Originally created 06/20/00

Road widening project concerns residents



Ruthie Jatho got a history lesson Monday.

The nature-lover and master gardener has been concerned about preserving green space along the Wrightsboro, Belair and Flowing Wells roads area for years. She and her husband have plans to one day build a botanical garden on their nearby 70-acre property.

Mrs. Jatho was among the nearly 200 people at a public information meeting Monday. Most were there to oppose the proposed widening of Wrightsboro Road.

"I hate to see every piece of land available developed," Mrs. Jatho said as she circulated among draft maps posted around the small cafeteria of Sue Reynolds Elementary School. "We need to protect it."

Mrs. Jatho learned about the history of several homes and structures along the road after listening to stories from nearby residents. For her it was one more reason to oppose the project.

"I'm sure we can all come to a decision that's not going to hurt anybody," she said, after submitting a comment card that suggested building an entirely new section of road.

State transportation officials, road designers and local representatives from the Department of Public Works were on hand to answer questions and address concerns about plans to widen the 2.6-mile stretch from two lanes to four, with raised medians and turn lanes as needed.

The open-forum's main purpose was to dispel rumors that the widening project might harm the Flowing Wells spring, located less than 10 feet from the corridor. Although the widened road is designed to avoid the spring house, those who visit the continuously flowing spigot say more needs to be done.

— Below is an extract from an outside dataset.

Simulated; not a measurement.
{"formula": "NaTiO2", "space_group": "C2/m", "property": "magnetic ground state among collinear orders", "method": {"name": "r²SCAN+U (U = 1.4 eV on Ti)", "program": "dft", "known_error": "On oxides and halides with a U in our tests, it told rightly whether a magnet has a net moment or is an antiferromagnet in 158 of 184, missed measured ordered moments by 0.3 μB on average, and gave an order to 10 of 11 that really have none. Its competing phases and elements may have used one too. Put on one zero, their energies agreed within 0.13 meV per atom in nine of ten, but about one magnetic run in fifty ended in another state."}, "notes": ["The moments are spins alone, and a site's is that within a sphere whose radius is about 0.4 of its atom's shortest bond.", "A U can give moments to a compound with one d electron that really has none, as it does the metal SrVO₃, and VO₂, whose ions really pair.", "With a U, an order of the d orbitals can distort a crystal far more than it really does."], "caution": "Some of these results are doubtful; see the notes after them.", "values": {"magnetic_order": "antiferromagnetic", "kind_of_order_is_decided_in_this_method": true, "net_moment_μB_per_formula_unit": 0.0, "site_moments_μB": {"Ti": [0.69, -0.69]}, "list_of_orders": [{"order": "spins opposed in 2/3 of the Ti–Ti pairs at 3.09 Å, 2/3 at 5.36 Å and 1/3 at 5.61 Å", "energy_meV_per_magnetic_atom": -9.3}, {"order": "the ground state's order (spins opposed in 2/3 of the Ti–Ti pairs at 3.09 Å, 2/3 at 5.36 Å and half at 5.61 Å)", "energy_meV_per_magnetic_atom": -9.3}, {"order": "spins opposed in 2/3 of the Ti–Ti pairs at 3.09 Å, 2/3 at 5.36 Å and 2/3 at 5.61 Å", "energy_meV_per_magnetic_atom": -9.3}, {"order": "spins opposed in 1/3 of the Ti–Ti pairs at 3.09 Å, 2/3 at 5.36 Å and 1/6 at 5.61 Å", "energy_meV_per_magnetic_atom": -4.2}, {"order": "parallel spins", "energy_meV_per_magnetic_atom": 0}]}, "structure": {"cell": {"a": 5.327, "b": 3.124, "c": 5.58, "beta": 107.94}, "sites": [["Na", "2a", 0, 0, 0], ["Ti", "2d", 0, 0.5, 0.5], ["O", "4i", 0.2399, 0, 0.7001]], "relaxed_in": "r²SCAN+U (U = 1.4 eV on Ti)", "starting_structure": "a calculated one from the Materials Project"}, "ground_state": {"method": "r²SCAN+U", "program": "dft", "energy_above_hull_meV_per_atom": 0}, "notes_on_the_results": {"notes": ["By their coarse meshes of k-points, the list's energies can be several meV off.", "The crystal's structure is within 0.1 Å of space group R-3m.", "The crystal's relaxation began in space group R-3m with 4 atoms in the primitive cell, and didn't keep that symmetry.", "Spins are opposed in all of the Ti–Ti pairs at 3.09 Å and in none at 3.12 Å.", "This is the lowest state found from nine collinear starts. The list's distances and energies, per Ti, are from rougher runs with fewer k-points, on the structure relaxed from parallel spins. With the two compared states relaxed and with the full k-points, this state lies 17.5 meV per Ti below parallel spins. The list leaves out further states, from −3.0 up.", "The electrons with a U may settle in several states, and this is the lowest that a search found in this cell. The orbitals with a U have less symmetry than the starting structure, and the atoms were free to follow. A run that starts from free atoms' orbitals, with high parallel spins, ends instead in a metal. Before DFT's relaxation, which may have begun from a structure that a learned potential had relaxed, that lies 16 meV per atom above the lowest state that a search of the orbitals finds."]}}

"Richmond County needs to think about what that well means for this area," said Marian Mosley, who weekly makes the trip from her home on Walton Way Extension to the spring. "Instead of only looking at development, we need to start looking at the quality of life here."

Many people supported suggestions that the well be provided with additional parking, picnic tables and sidewalks.

Others, like Ms. Jatho, said they believed the road project should be moved south hundreds of feet to avoid the more than 180 parcels of land that would be affected by the road improvements.

Business owners along the corridor were voicing an altogether different set of concerns, taking issue with raised medians planned throughout the widening.

"It's going to be detrimental to the property values along this road," said Walter Schmidt, owner of Schmidt's Gun Service and Repair shop at 3925 Wrightsboro Road. Access to driveways on the opposite side of the road would be limited because median breaks would occur only at intersections with traffic signals.

Comments about the project submitted in writing and recorded by a court reporter will be reviewed by state officials before the plan is approved late this summer.